• DOCUMENT PASSAGE:
This leads me to ask: For those who have changed the bond portion of their portfolio (both long- and short-term portfolios), what investment changes have you made? Where did you move some or all of your bond investments? Or are you resolved to stay the course, no matter what rates (and therefore bond returns) do in the future?

Thanks for your thoughts.
 
As some others here, I am treating Social Security as my bond equivalent. I am almost 100% in equities, trending towards good dividend-payers. Exception: a small portion in Wellesley which has bonds. But I can't figure out how they get the dividends they do with bonds these days.
 
In today's environment, I chose to limit my durations and tread carefully. I have some broad bond index exposure, but the aggregate index has a duration of about 5 and my exposure is modest. Other forms of fixed income I have embraced are CDs with a small surrender penalty (minimal duration), closed end funds with holdings of bonds that aren't long duration and trading at a discount to NAV (own some ACG and have been buying WIW of late), and merger arbitrage funds (MERFX and ARBFX). I also have been holding a larger slug of cash than usual. I also chose to refi into a 30 year fixed rate mortgage over the summer, which is a natural hedge to portfolio bond positions.
 
I have not changed my bond allocation, and do not plan to change it. It provides me with dividends that make up a good part of my spending money.

I have been hearing the predictions of an imminent catastrophic bond bubble burst for the past five years. During this time my bonds have continued to thrive. I suppose it is just a matter of time before they collapse, but how much time? A stopped clock is right twice a day, after all.

• TASK TO COMPLETE:
According to the forum discussion on bond investments, what does the person who is almost 100% in equities treat as a bond equivalent?

• PROVIDED MATERIAL:
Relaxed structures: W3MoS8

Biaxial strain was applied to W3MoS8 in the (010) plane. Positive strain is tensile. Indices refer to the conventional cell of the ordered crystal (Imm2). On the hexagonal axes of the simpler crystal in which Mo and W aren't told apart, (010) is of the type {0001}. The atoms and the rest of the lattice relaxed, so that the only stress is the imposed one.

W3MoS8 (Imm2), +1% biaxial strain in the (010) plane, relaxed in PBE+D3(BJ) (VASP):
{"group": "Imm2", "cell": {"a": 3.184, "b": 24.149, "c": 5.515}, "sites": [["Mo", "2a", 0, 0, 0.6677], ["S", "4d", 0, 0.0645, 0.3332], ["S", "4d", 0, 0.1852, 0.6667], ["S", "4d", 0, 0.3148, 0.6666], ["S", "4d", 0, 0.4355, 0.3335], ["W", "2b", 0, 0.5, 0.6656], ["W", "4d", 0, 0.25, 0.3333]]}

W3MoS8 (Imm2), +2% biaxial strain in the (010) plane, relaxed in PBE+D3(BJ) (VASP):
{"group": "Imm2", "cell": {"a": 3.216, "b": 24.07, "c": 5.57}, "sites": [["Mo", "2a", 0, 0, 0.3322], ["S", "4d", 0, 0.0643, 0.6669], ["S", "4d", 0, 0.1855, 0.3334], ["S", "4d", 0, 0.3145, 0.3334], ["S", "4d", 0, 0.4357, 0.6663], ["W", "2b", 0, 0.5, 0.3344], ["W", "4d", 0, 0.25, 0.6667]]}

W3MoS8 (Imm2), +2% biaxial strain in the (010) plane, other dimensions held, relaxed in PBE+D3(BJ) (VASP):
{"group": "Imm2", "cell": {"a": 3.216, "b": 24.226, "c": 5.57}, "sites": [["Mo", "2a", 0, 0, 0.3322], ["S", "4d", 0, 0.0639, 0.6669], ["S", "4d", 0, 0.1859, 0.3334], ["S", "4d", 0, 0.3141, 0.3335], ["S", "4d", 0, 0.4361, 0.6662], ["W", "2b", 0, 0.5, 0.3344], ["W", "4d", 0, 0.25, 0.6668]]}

• EXERCISE RESPONSE:
Social Security